INVESTMENT PRINCIPLES & CHECKLISTS
• Good checklists are precise, efficient, easy to use even under difficult conditions, do not try to spell out
everything, and provide reminders of only the most critical and important steps; the power of checklists
is limited
o Bad checklists are vague, imprecise, too long, hard to use, impractical, and try to spell out every
single step
• Do-confirm checklist: perform jobs/tasks from memory and experience, but then stop, run the checklist
and confirm that everything was done correctly
• Read-do checklist: carry out tasks as they are checked off – more like a recipe
PROCESS
Focus on original source documents, working from in to out
• SEC fillings
o Read 10-Qs, 10-Ks, proxies and other filings in reverse chronological order
• Press releases and earnings calls/transcripts
• Other public information
o Court documents, real estate records, etc.
• Industry publications
• Third-party analysts
o Sell-side research only as a consensus-checking exercise
• Research the company’s competitors with the same process
o Research and speak to competitors, (former) employees, and people in the supply chain
• Estimate valuation before looking at market valuation
o Valuation – What would a rational, long-term, private buyer would pay in cash today for the
entire business?
▪ Asset value
▪ Earning power
• if EP >NAV, then franchise value
▪ Growth value
• Requirements
o Large, well understood margin of safety
o Reinvestment opportunities for capital in the business
o Quality, ownership stake, and shareholder-orientation of management
o Ability to bear pain, both the company’s and my own
Munger’s “Four Filters”
• Understand the business
• Sustainable competitive advantages (aka, favorable long-term economics)
• Able and trustworthy management
• Price that affords a margin of safety (aka, a sensible purchase price)
Pause Points in the Process
➔ Always think in terms of Process + Patience
➔ How big is the margin of safety? How reliable is it? Why?
Pause #1
▪ Are the business and its securities able to be understood and valued?
o Avoid loss by
Pause #2
▪ Go back through all financial disclosure looking for information and context missed the first time
o Patterns/trends
▪ Level and quality of disclosure
o Specifics (see next section)
Pause #3 – final checks
▪ What can go wrong? Do a “pre-mortem”
▪ How can capital be permanently impaired by this investment?
▪ What are the probabilities? Are the odds heavily in my favor?
▪ What is the time horizon?
▪ How attractive is the opportunity? Namely, how attractive is compared to my best current
investment?
Munger’s “two-track analysis”
• First, lay out and deeply understand the rational factors that govern the situation under consideration
• Second, focus attention on psychological missteps – either your own or those of other investors
“The Most Important Things”
o Margin of safety
o Balance sheet
▪ Capital structure and liquidity
▪ Asset value
o Cash flow
▪ Realistic and reliable owner’s earnings (especially a few years from now)

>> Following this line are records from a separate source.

Simulation summary

[r2SCAN+rVV10] MAB phase AlMo2B2 (space group Cmmm): magnetic moment per atom = 0.00 μB/atom
[r2SCAN] VTaCs2O6 (space group P21): magnetic moment per atom = 0.00 μB/atom
[BEEF-vdW] AgPt2Os2 (space group P-3m1): magnetic moment per atom = 0.00 μB/atom
[r2SCAN+D4] HfZrTe2O8 (space group Pnc2): magnetic moment per atom = 0.00 μB/atom
[r2SCAN] Na3ScV2O8 (space group P-3): magnetic moment per atom = 0.00 μB/atom
[r2SCAN] RbVO4H2 (space group Fdd2): magnetic moment per atom = 0.00 μB/atom
[r2SCAN+rVV10] SnSiS3 (space group Pnma): magnetic moment per atom = 0.00 μB/atom
[r2SCAN] ZnCu2Mg2Ge (space group C2/m): magnetic moment per atom = 0.00 μB/atom
[r2SCAN+rVV10] wolframite NbInO4: magnetic moment per atom = 0.00 μB/atom
[r2SCAN+rVV10] zinc-blende MgSe (space group F-43m): magnetic moment per atom = 0.00 μB/atom
[vdW-DF3-opt2] CsAs4O6Cl (space group P6/mmm): magnetic moment per atom = 0.00 μB/atom
[r2SCAN] InThPo (space group P-3m1): magnetic moment per atom = 0.00 μB/atom
[r2SCAN+rVV10] SrNaPO4 (space group C2/m): magnetic moment per atom = 0.00 μB/atom
[r2SCAN] VZrAs (space group I4/mmm): magnetic moment per atom = 0.00 μB/atom
[r2SCAN] Ba2H3Br (space group P-3m1): magnetic moment per atom = 0.00 μB/atom
[rev-vdW-DF2] Na2TeBr6 (space group R-3): magnetic moment per atom = 0.00 μB/atom
[r2SCAN] Ba2ScGaO5 (space group P63/mmc): magnetic moment per atom = 0.00 μB/atom
[r2SCAN] Li2BaPd2 (space group I4/mmm): magnetic moment per atom = 0.00 μB/atom
[PBE] BeAu2 (space group I4/mmm): magnetic moment per atom = 0.00 μB/atom
[r2SCAN+rVV10] PbHgCl6 (space group C2): magnetic moment per atom = 0.00 μB/atom
[r2SCAN+rVV10] Ca2RuH6 (space group Fm-3m): magnetic moment per atom = 0.00 μB/atom
[optB86b-vdW] TlSbF6 (space group R-3): magnetic moment per atom = 0.00 μB/atom
[r2SCAN] Ni7CuSb2 (space group C2/m): magnetic moment per atom = 0.00 μB/atom
[r2SCAN+rVV10] LiPO3 (space group Cc): magnetic moment per atom = 0.00 μB/atom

▪ Can cash be reinvested at attractive compound rates?
▪ How has management allocated capital?
Initial ideas to consider in the process
1. Separate the business from the balance sheet
• How is the business capitalized? Is it sustainable? Is it relatively efficient/optimal?
• What are the assets worth? Liquidation value and reproduction value
• Are there any “hidden” assets or liabilities?
o Excess cash, real estate, LIFO, etc.
o Pension, legal liability, litigation, operational malfeasance, funding/liquidity puts, etc.